FreeBSD Container Engine

Introduction

xc is a work-in-progress container engine for FreeBSD to run both Linux[1] and FreeBSD containers. It can use OCI compatible image registries[2] for image distribution, such as DockerHub, or Azure Container Registry.

Some highlight on features unique to xc includes:

  • pre-instantiation sanity checks, including missing environment variables on supported images
  • Better DTrace support, by default xc exposes /dev/dtrace/helper to the containers which allows USDT to be registered by applications.

xc targets FreeBSD-14, however, most of the features will still work with older versions, except VNET container as it depends on this patch and this patch, which the patches the result of development of this project.

Although xc utilizes OCI registry for image distribution, it uses a different image format, which can be subject to breaking changes at anytime unnoticed until the first stable version released.

Table of contents

Requirements

Building

You will need Rust, Cargo an cmake to build this project, the easiest way to either use rustup or install from pkg. Now, with cargo installed, you can build the project with

cargo build

Note: If you want to push images, it is much better to build the project with release configuration cargo build --release, due to much better sha2 performance

Running

Supported CPU architecture

xc should support all architecture FreeBSD supports. xc is mostly developed on aarch64 machine and quite a bit on amd64.

File system

xc supports only ZFS currently. There are plans to make it work for non ZFS systems but that depends on the availability of overlayfs in base

Networking

xc relies on pf (ipfw is planned but not developed) for port exposure (via rdr)

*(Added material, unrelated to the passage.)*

First-principles data

According to r²SCAN+rVV10, monoclinic (P21/c) HfO2 with Y on 6.25% of the cation sites and F on 3.12% of the anion sites (stress-free, one quasi-random Hf30Y2O62F2 cell) (remark: not checked against measurements) has a shortest lattice parameter of the pseudocubic cell of 5.119 Å, an intermediate pseudocubic lattice parameter of 5.192 Å and a longest cell edge in the pseudocubic setting of 5.289 Å. According to r²SCAN+rVV10, Al/Ta co-substituted Hf0.5Zr0.5O2 (monoclinic, P21/c) with cation fractions of 12.5% and 12.5%, respectively (0 GPa, Hf12Zr12Al4Ta4O64 quasirandom supercell, single configuration) (remark: not checked against measurements) has a shortest lattice parameter of the pseudocubic cell of 5.054 Å, an intermediate pseudocubic lattice parameter of 5.081 Å and a longest cell edge in the pseudocubic setting of 5.287 Å. According to r2SCAN meta-GGA, tetragonal (P42/nmc) HfO2 with Gd on 6.25% of the cation sites and compensating vacancies on 1.56% of the O sites (stress-free, one quasi-random Hf30Gd2O63 cell) (remark: not checked against measurements; the tetragonal cell has distorted in this method) has a shortest lattice parameter of the pseudocubic cell of 5.112 Å, an intermediate pseudocubic lattice parameter of 5.113 Å and a longest cell edge in the pseudocubic setting of 5.176 Å. According to r2SCAN meta-GGA, vacancy-compensated Y-doped Hf0.5Zr0.5O2 (monoclinic, P21/c) with 6.25% Y on cation sites and 1.56% vacancies on O sites (in-plane cell vectors of the polar phase's (111) plane scaled by +1% biaxial strain, own orientation of lowest energy, one special quasi-random Hf15Zr15Y2O63 cell) (remark: not checked against measurements; the monoclinic phase is strongly distorted) has a shortest lattice parameter of the pseudocubic cell of 5.117 Å, an intermediate pseudocubic lattice parameter of 5.220 Å and a longest cell edge in the pseudocubic setting of 5.442 Å. According to DFT (PBEsol), antipolar orthorhombic (Pbca) Hf0.5Zr0.5O2 with Ti on 6.25% of the cation sites (clamped to the polar phase's (001) plane at +1% biaxial strain, in its own lowest orientation, one quasi-random Hf15Zr15Ti2O64 cell) (remark: not checked against measurements) has a shortest lattice parameter of the pseudocubic cell of 4.949 Å, an intermediate pseudocubic lattice parameter of 5.064 Å and a longest cell edge in the pseudocubic setting of 5.286 Å. According to r²SCAN+rVV10, HfO2 + 3.12 at.% Ca (cation basis), orthorhombic Pbca, antipolar, with 1.56% of O sites empty to balance the dopant charge (in-plane cell vectors of the polar phase's (001) plane scaled by -1% biaxial strain, own orientation of lowest energy, one special quasi-random Hf31CaO63 cell) (remark: not checked against measurements) has a shortest lattice parameter of the pseudocubic cell of 4.971 Å, an intermediate pseudocubic lattice parameter of 5.092 Å and a longest cell edge in the pseudocubic setting of 5.183 Å. At the r²SCAN+rVV10 level, Pbca ZrO2 doped with 6.25% Sc on the cation sublattice, with 1.56% charge-compensating plus 1.56% uncompensated vacancies on the O sublattice (0 GPa, Zr30Sc2O62 quasirandom supercell, single configuration) (remark: not checked against measurements) shows a shortest lattice parameter of the pseudocubic cell of 5.031 Å, an intermediate pseudocubic lattice parameter of 5.086 Å and a longest cell edge in the pseudocubic setting of 5.247 Å. At the r2SCAN meta-GGA level, monoclinic (P21/c) HfO2 with Mn on 3.12% of the cation sites and compensating vacancies on 1.56% of the O sites (stress-free, one quasi-random Hf31MnO63 cell) (remark: not checked against measurements) shows a shortest lattice parameter of the pseudocubic cell of 5.119 Å, an intermediate pseudocubic lattice parameter of 5.177 Å and a longest cell edge in the pseudocubic setting of 5.296 Å. According to r2SCAN meta-GGA, antipolar orthorhombic (Pbca) Hf0.5Zr0.5O2 doped with 18.8 cat.% Ce (0 GPa, Hf13Zr13Ce6O64 quasirandom supercell, single configuration) has a shortest lattice parameter of the pseudocubic cell of 5.123 Å, an intermediate pseudocubic lattice parameter of 5.162 Å and a longest cell edge in the pseudocubic setting of 5.301 Å. According to DFT (PBEsol), Hf0.5Zr0.5O2 + 6.25 at.% Yb (cation basis), orthorhombic Pbca, antipolar, with 1.56% of O sites empty to balance the dopant charge (0 GPa, Hf15Zr15Yb2O63 quasirandom supercell, single configuration) (remark: not checked against measurements) has a shortest lattice parameter of the pseudocubic cell of 5.020 Å, an intermediate pseudocubic lattice parameter of 5.083 Å and a longest cell edge in the pseudocubic setting of 5.241 Å. According to r²SCAN+rVV10, Mg-doped tetragonal (P42/nmc) Hf0.5Zr0.5O2 with Mg on 3.12% of cation sites and compensating vacancies on 1.56% of O sites (in-plane cell vectors of the polar phase's (111) plane scaled by -3% biaxial strain, own orientation of lowest energy, one special quasi-random Zr16Hf15MgO63 cell) (remark: not checked against measurements; the tetragonal cell is distorted, and is tetragonal only on average) has a shortest lattice parameter of the pseudocubic cell of 5.104 Å, an intermediate pseudocubic lattice parameter of 5.107 Å and a longest cell edge in the pseudocubic setting of 5.247 Å. According to DFT (PBEsol), Gd-doped tetragonal (P42/nmc) ZrO2 with Gd on 12.5% of cation sites and compensating vacancies on 3.12% of O sites (in-plane cell vectors of the polar phase's (001) plane scaled by -2% biaxial strain, own orientation of lowest energy, one special quasi-random Zr28Gd4O62 cell) (remark: not checked against measurements) has a shortest lattice parameter of the pseudocubic cell of 4.997 Å, an intermediate pseudocubic lattice parameter of 5.173 Å and a longest cell edge in the pseudocubic setting of 5.177 Å.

You may need to add NAT related rules in your pf configuration if you wish to allow internet access for the containers.

Quick start

Building

# clone the project
git clone https://github.com/michael-yuji/xc.git
# build the project
cd xd
cargo build --release

Installing

# The ocitar utility must in $PATH, any directory in $PATH works but we pick /usr/local/bin here
cp target/release/ocitar /usr/local/bin
# xcd, the daemon, must run as root
cp target/release/xcd /usr/local/sbin
# copy xc, the client utility to some $PATH, can run by normal user as well
cp target/release/xc /usr/local/bin

Configuration

Create ZFS datasets for hosting images and rootfs of containers with the assumption that zroot is the name of the ZFS pool.
zfs create -p -o atime=off zroot/xc/datasets
zfs create -p -o atime=off zroot/xc/run

Create a json configuration file at /usr/local/etc/xc.conf

{
  "ext_ifs": [
    "igb0"
  ],
  "image_dataset": "zroot/xc/datasets",
  "container_dataset": "zroot/xc/run",
  "layers_dir": "/var/cache",
  "devfs_id_offset": 1000,
  "image_database_store": "/var/db/xc.image.sqlite",
  "database_store": "/var/db/xc.sqlite",
  "socket_path": "/var/run/xc.sock",
  "networks": {},
  "registries": "/var/db/xc.registries.json"
}
Key Description
ext_ifs specifies the external network interfaces which the port forwarding rules will be triggered by default.
image_dataset The dataset where rootfs of container images will be stored. This dataset must exists.
container_dataset The dataset which will be used to store the root dataset of running containers. This dataset must exists.
layers_dir The directory where image file system layers will be stored
devfs_id_offset xc takes care of devfs ruleset generation, this variable tells xc how to generate the id for the rulesets
image_database_store This is the sqlite database which xc stores image manifests, this file will be created automatically if it does not exist
database_store This is the sqlite database which xc stores address allocation and network definition, this file will be created atuomatically if it does not exist
socket_path The UNIX socket the daemon will listen at and accept connection from
networks Mapping between host network interfaces and xc networks, leave it empty for now as it can be managed via cli
registries Json file that should kept secure, which stores credentials for different container registries, this file will be created automatically if it does not exist

Run

Now you are ready to run xc. Starting at this port throughout the section, we are assuming you are running as root, for the sake of keeping things a bit simpler. Running containers as non-privileged users is supported in xc, but we are not going to get into that in the quick start guide.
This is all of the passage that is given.